Steli Efti: I love that. So most of the things that you said, I just want to highlight that, you can build these things where the product is basically prospecting and communicating an opportunity for users to upgrade and get more value out of the product at the right time, and in the right context. And do that in the product. You can additionally do that in email, you could set up drip emails that are contextual or behavioral. So based on what type of things a user does on your product, you could pre write emails that are basically a sales pitch of sword. And get sent to the customer telling them about new opportunities, telling them about what they’re going to get if they purchase, telling them about all kinds of things that you want to tell them. The same thing applies to your website.

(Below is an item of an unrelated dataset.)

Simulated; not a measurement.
{"formula": "LiAgH2F8", "space_group": "P-1", "property": "relaxed structure and formation energy", "method": {"name": "r²SCAN+rVV10", "program": "dft", "known_error": "On molecular and organic crystals with hydrogen in our tests, none with a Hubbard U, it put 14 formation energies 0.1 eV per atom below their measured enthalpies, and made volumes 5% too small, on average. Its competing phases and elements may have used any of our builds. Put on one zero, their energies agreed within 0.13 meV per atom in nine of ten, but about one magnetic run in fifty ended in another state."}, "notes": ["A learned potential took the relaxation's first steps, and DFT finished it. No distortion of lower symmetry was looked for, except any that an order of spins or orbitals brings, so the crystal may be unstable against one.", "The hull is built from a list of measured and predicted phases of these elements, in the same method. Most of those were relaxed by a learned potential and then loosely by DFT, which in a few left the potential's cell as it was.", "In our tests the cohesive energies of 22 transition metals missed by 0.4 eV per atom on average, and a compound carries its elements' errors in proportion.", "A label such as F1 counts that element's sites, in the structure's order.", "Through its 6 F, Li shares edges with 2 Ag. Through its 6 F, Ag shares edges with 2 Li.", "The formation energy is relative to bcc Li, fcc Ag, H₂ molecules and F₂ molecules.", "Our list of phases has no other structure of this formula, so none was compared.", "In our tests on oxides and fluorides of Cu or Ag that is beyond divalent, the gap in r²SCAN+rVV10 was typically 45 to 65% narrower than HSE06's, which may itself be too wide."], "values": {"formation_energy_eV_per_atom": -1.514, "energy_above_hull_meV_per_atom": 28, "cohesive_energy_eV_per_atom": 2.89, "band_gap_eV": 1.87, "gap_is_direct": false, "least_direct_gap_eV": 1.89, "density_g_per_cm3": 3.4, "volume_Å3_per_atom": 10.95, "magnetic_order": "none", "dimensions_of_bonding": 1, "is_polar": false, "nearest_neighbours_Å": {"H–F": 0.94, "Ag–F": 1.89, "Li–F": 1.96}, "neighbours": {"Li": "6 F (2 at 1.96, 2 at 2.04 and 2 at 2.06 Å) [LiF₆ octahedron, angles 77 to 103°]", "Ag": "6 F (4 at 1.89 and 2 at 1.90 Å) [AgF₆ octahedron, angles 84 to 96°]", "H": "1 F at 0.94 Å, facing 1 F at 1.83 Å (F–H···F 148°)", "F1 and F2": "1 Ag at 1.89 to 1.90 Å and 1 Li at 2.04 to 2.06 Å", "F3": "1 H at 1.83 Å (bonded to another atom) and 1 Ag at 1.89 Å", "F4": "1 H at 0.94 Å and 1 Li at 1.96 Å"}, "shortest_distances_of_other_pairs_Å": {"Li–Ag": 3.01}, "lowest_mixture_of_other_formulas": [{"formula": "LiAgF6", "space_group": "R-3", "share_of_atoms": 0.667, "formation_energy_eV_per_atom": -1.474, "structure_is_by_analogy": true}, {"formula": "HF", "space_group": "Cmc2_1", "share_of_atoms": 0.333, "formation_energy_eV_per_atom": -1.678, "structure_is_from": "our own calculations"}], "energy_above_that_mixture_meV_per_atom": 28}, "structure": {"cell": {"a": 4.617, "b": 4.738, "c": 6.014, "alpha": 88.25, "beta": 88.53, "gamma": 88.62}, "sites": [["Li", "1a", 0, 0, 0], ["Ag", "1b", 0, 0, 0.5], ["H", "2i", 0.3154, 0.3605, 0.8125], ["F", "2i", 0.2, 0.8082, 0.7332], ["F", "2i", 0.2249, 0.8411, 0.2653], ["F", "2i", 0.2594, 0.3015, 0.5173], ["F", "2i", 0.277, 0.3061, 0.9621]], "relaxed_in": "r²SCAN+rVV10", "before_relaxation": {"source": "a calculated one from the Alexandria database", "space_group": "P-1", "cell": {"a": 4.802, "b": 4.944, "c": 6.253, "alpha": 88.19, "beta": 88.47, "gamma": 87.03}, "sites": [["Li", "1a", 0, 0, 0], ["Ag", "1b", 0, 0, 0.5], ["H", "2i", 0.2959, 0.3257, 0.7933], ["F", "2i", 0.1894, 0.7986, 0.7303], ["F", "2i", 0.2271, 0.846, 0.2675], ["F", "2i", 0.2551, 0.2888, 0.5294], ["F", "2i", 0.2717, 0.291, 0.9449]]}}, "notes_on_the_results": {"notes": ["The strongest bonds, judged by their lengths, form chains, and the shortest contact between those is H–F at 2.22 Å. Between atoms other than H it is F–F at 2.73 Å.", "No moments survive from a start with parallel spins.", "The band gap is indirect, from the zone-boundary point k = (0.5, 0.5, 0) to a point near k = (0.27, −0.13, 0.5). The least direct gap lies at the zone-boundary point k = (0.5, 0.5, 0). Here k is in the reciprocal axes of the conventional cell."]}, "run_times": {"relaxation_and_ground_state": ["The learned potential PET-MAD, first guess at the structure, which DFT may not use (12 atoms): 14 s on 4 vCPUs (AMD EPYC).", "r²SCAN+rVV10 single point (12 atoms, 64 k-points, spin-polarised): 4 s on 16 vCPUs (Intel Xeon).", "r²SCAN+rVV10 relaxation, 3 runs (12 atoms): from 10 s (72 k-points, 2 steps) to 19 s (64 k-points, 11 steps) on 16 vCPUs (Intel Xeon), summing to 44 s.", "r²SCAN+rVV10 single point with band energies (12 atoms, 72 k-points, bands at 234 k-points): 11 s on 16 vCPUs (Intel Xeon).", "r²SCAN+rVV10 single point with band energies (12 atoms, 72 k-points, bands at 29 k-points): 16 s on 4 vCPUs (Intel Xeon).", "Together these used 18 vCPU-minutes."]}}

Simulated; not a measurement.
{"formula": "Li3Tb2DyS6", "space_group": "C2/m", "property": "orbital make-up of the electronic states", "method": {"name": "r²SCAN, with Löwdin's projections of the states", "program": "our DFT code", "known_error": "In our tests on 61 crystals, our DFT code and VASP agreed within 0.05 eV on a centre and 1 point on a share nine times in ten, but another choice of orbitals often changes a share by 10 to 60% of itself, and typically moves a centre by 0.1 eV, or by 0.3 for an early metal's d and 0.7 for a metal's p."}, "notes": ["Our DFT code projects the states on free atoms' orbitals, made orthogonal by Löwdin's method, and our own script averages over energy, so counts and shares are approximate.", "A shell's centre is the mean energy of the middle 80% of its filled states, over all its element's atoms, and its marks are the means around their 10% and 90% points. Its count includes its share of the bonds, so a formally empty shell has one too.", "Energies are from the valence-band top, and states are counted down to −17 eV. A shell may have gaps between its marks, so its centre is a mean and needn't be a level. Weight in a distant band can pull a mark far out, and the centre too.", "The shares of the highest filled and the lowest empty state are means over any states that are degenerate with them. Those within 0.3 eV can differ, since a flatter band nearby can outweigh that state.", "The rest of the states lies in shells that aren't named, such as most elements' outer s, or in no orbital, as between the atoms. Most metals' empty p shells aren't projected on, so their neighbours' counts and shares take in part of that weight.", "The d shells of Tb and Dy are wide enough to take in part of the neighbours' states, so their weight in the filled states can be too high.", "The remaining notes are on the crystal's structure and ground state.", "Tb and Dy are calculated as trivalent, with their 4f electrons held in the core, so those moments and levels are left out. Their PAW files are pslibrary's, regenerated with an added f projector that was set by agreement with VASP.", "The gap in r²SCAN is usually too narrow, but the 4f levels that are left out, above all Pr's and Tb's, can really lie inside a wide gap, and make the real one narrower still."], "structure": {"cell": {"a": 6.785, "b": 11.753, "c": 6.576, "beta": 110.11}, "sites": [["Li", "2a", 0, 0, 0], ["Li", "4g", 0, 0.3337, 0], ["Tb", "4h", 0, 0.1667, 0.5], ["Dy", "2d", 0, 0.5, 0.5], ["S", "4i", 0.2513, 0, 0.75], ["S", "8j", 0.2494, 0.334, 0.7502]], "relaxed_in": "r²SCAN", "starting_structure": "a calculated one from the Alexandria database"}, "values": {"filled_shells": {"Tb 5d": {"electrons_per_atom": 1.8, "centre_eV": null, "lower_mark_eV": null, "upper_mark_eV": -1.2}, "Dy 5d": {"electrons_per_atom": 1.8, "centre_eV": null, "lower_mark_eV": null, "upper_mark_eV": -1.2}, "S 3p": {"electrons_per_atom": 4.9, "centre_eV": -1.78, "lower_mark_eV": -3.1, "upper_mark_eV": -0.7}}, "shares_within_0.3_eV_of_the_valence_band_top_percent": {"S 3p": 96, "Tb 5d": 1, "the rest": 2}, "shares_within_0.3_eV_of_the_conduction_band_bottom_percent": {"Tb 5d": 54, "Dy 5d": 26, "S 3p": 10, "the rest": 10}, "shares_of_the_highest_filled_state_percent": {"S 3p": 98, "the rest": 2}, "shares_of_the_lowest_empty_state_percent": {"Tb 5d": 56, "Dy 5d": 26, "S 3p": 9, "the rest": 9}}, "ground_state": {"method": "r²SCAN", "program": "our DFT code", "energy_above_hull_meV_per_atom": 0, "magnetic_order_without_4f_moments": "none"}, "notes_on_the_results": {"notes": ["Part of Tb 5d lies far down, among the s bands, which pull its lower mark down to −11.5 eV, and can pull its centre too, which comes out at −3.20 eV, so neither is given as a value.", "Part of Dy 5d lies far down, among the s bands, which pull its lower mark down to −11.5 eV, and can pull its centre too, which comes out at −3.22 eV, so neither is given as a value."]}, "run_times": {"this_property": ["Our DFT code, r²SCAN single point with density of states (12 atoms, 100 k-points, 900-point k-mesh for the density of states): 24 s on 16 vCPUs (Intel Xeon)."]}}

A lot of times, and this is actually an episode that have on the docket for us to talk about Hiten, which is good copywriting. Copywriting is something that I would advise somebody that has a self service product to read more about and learn more about. So not just how to make your website look really beautiful. I know that a lot of content marketing tips that out there today, especially in SAS, are more about building an audience and getting people’s email, so it’s much more about blog content and content on social media and stuff like that, video and all that. But what I’m referring to is the actual copy on your website that is trying to communicate to me what this is, why need this and why I should the next action, what the next action is. And in some cases, if you’re really smart, the copy might be prospecting me in some way. It might be saying things that will turn away that potential customers and that will draw in the right type of customers instead of trying to draw in everybody. So I think my final tip, Hiten you really crush it with giving people all these ideas on what to do with the self service part. I think my tip at the end of this episode, more generically would be, learn more about copywriting, read a bunch of books, read a bunch of articles, and really look at your website copy and see if this was a presentation, if those were words that a salesperson would speak to another human, how pervasive are these words? How influential? How convincing? And how focused are these words, not just on explaining everything but actually truly convincing and selling somebody of the value that you can provide to them.
Hiten Shah: Yeah, now that’s really good. I think the framing and the value prop and copy, it has to speak to the people who are going to pay it. Right?
Steli Efti: There you go.
Hiten Shah: That’s important.
Steli Efti: All right. That’s it from us for this episode. We’ll hear you very soon.